Step 4: Piloting and Revising Tests
Cant assume the test will perform as expected
Pilot test investigates the test’s reliability and validity
Administer test to sample from target audience
Analyze data and revise test to fix any problems uncovered, many aspects to consider
Setting up the Pilot Test
Test situation should match actual circumstances in which test will be used (in sample characteristic setting)
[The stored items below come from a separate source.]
These calculated values have been blurred a little, so none is exact.

We consider S for Si in plane 1 (site 1, with 2 Ge and 2 Si as neighbours) at a contact of amorphous Ti0.50(Si,Ge)0.50 on Si0.5Ge0.5, sample 12, for which the approximate r²SCAN (Ansatz, unrelaxed) ΔΦBn is -0.89 eV.
Method: approximate r²SCAN (VASP, relaxed); property: ΔΦBn; structure: substitutional P on Ge site 1 of plane 2, with 4 Ge nearest neighbors, in sample 2 of an amorphous Ti0.50Ge0.50 contact to Ge; value: -0.21 eV.
Estimated ΔΦBn for substitutional P on Si site 1 of plane 2, with 4 Si nearest neighbors, in sample 3 of an amorphous Ni0.50Si0.50 contact to Si (approximate r²SCAN (Ansatz, on VASP's structure, k points: 4)): -0.71 eV.
Turning to substitutional B on Ge site 3, coordinated by 1 Ti, 2 Ge and 1 Si, in atomic layer 1 of the Si0.5Ge0.5/amorphous Ti0.33(Si,Ge)0.67 interface (sample 2), the approximate r²SCAN (Ansatz, unrelaxed) ΔΦBn amounts to 0.15 eV.
This section concerns S for Si in the film (site 24, with 7 Ti and 2 Si as neighbours) at a contact of amorphous Ti0.50Si0.50 on Si, wide sample 6, whose ΔΦBn in approximate HSE06 with spin–orbit coupling is about 0.03 eV.
Method: approximate HSE06 (VASP, unrelaxed, k points: 2); property: ΔΦBn; structure: Ga for Si in plane 1 (site 3, with 4 Ti and 2 Si as neighbours) at a contact of amorphous Ti0.50Si0.50 on Si, sample 6; value: about 0.19 eV.
The value we adopt for the approximate r²SCAN (VASP, relaxed) ΔΦBn of substitutional Al on Si site 6 (5 Ti and 3 Si neighbors) in the film of the amorphous Ti0.33Si0.67/Si contact (sample 1) is about -0.1 eV.
In approximate r²SCAN (Ansatz, unrelaxed, k points: 4, spin orbit: False), the ΔΦBn associated with substitutional Sb on Si site 1 of plane 5, with 4 Si nearest neighbors, in sample 14 of an amorphous Ti0.50Si0.50 contact to Si is about -0.81 eV.
[approximate r²SCAN (VASP, relaxed)] The ΔΦBn for S in a void of the film (site 3, with 3 Ti, 3 Ge and 2 Si as neighbours) at a contact of amorphous Ti0.50(Si,Ge)0.50 on Si0.5Ge0.5, sample 5 is about 0.23 eV.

Must use apa code of ethics
Conducting the Pilot Test
Evaluates test performance
Depth and breadth depends on the size and complexity of target audience and construct being measured
Step 5: Analyzing the Results
Can gather both quant and qualitative info
Use quantitative info for such things as item characteristics, internal consistency, test-retest, inter-rater convergent and discriminate validity and in some instances predictive validity
Qualitative data may be used to help make decisions
Conducting Quantitative Item Analysis
How developers evaluate the performance of each test items
Conducting Quantitative Item difficulty (p-value)
The % of test takers who respond correctly - optimal ≈ 0.5.
Conducting Quantitative Discrimination index (D)
Compares how well an item separates high scorers from low scorers
Formula:
D = U (% in upper group correct) − L (% in lower group correct)
Desirable value: 30 and above.
Conducting Quantitative Item-total correlation
A measure of strength and direction of relation between the way test takers respond to one item and they way they respond to all items as a whole
0.3 and above is desirable
Interitem correlation matrix
Displays the correlation of each item with every other item.
Checks internal consistency; Phi coefficients for dichotomous items.
Phi coefficients: The results of correlating two dichotomous variables
Item-response theory (IRT)
Estimates a test taker’s ability regardless of how hard or easy the items are.
Estimates item difficulty and discrimination regardless of the ability of the people taking the test.
Item bias
Occurs when an item is easier for one group than another.
Test items should be equally difficult for all groups.
To eliminate bias use Item Characteristic Curves (ICCs) to evaluate.
STEP 6: Revising the Test
Finalize items based on content validity, difficulty, discrimination, inter-item correlation, and bias.
When new items need to be revised or add items → re-pilot must occur to ensure that changes produce desired results
Step 7: Validation and Cross-Validation
Validation: gathering evidence that the test reliably and accurately measures the intended construct.
Content validity: First checked during test development to ensure the test measures the right constructs (construct validity).
Criterion prediction: determined later through data collection.
Cross-validation: After final revisions show reliable and valid scores, the test is administered to a different sample to confirm results.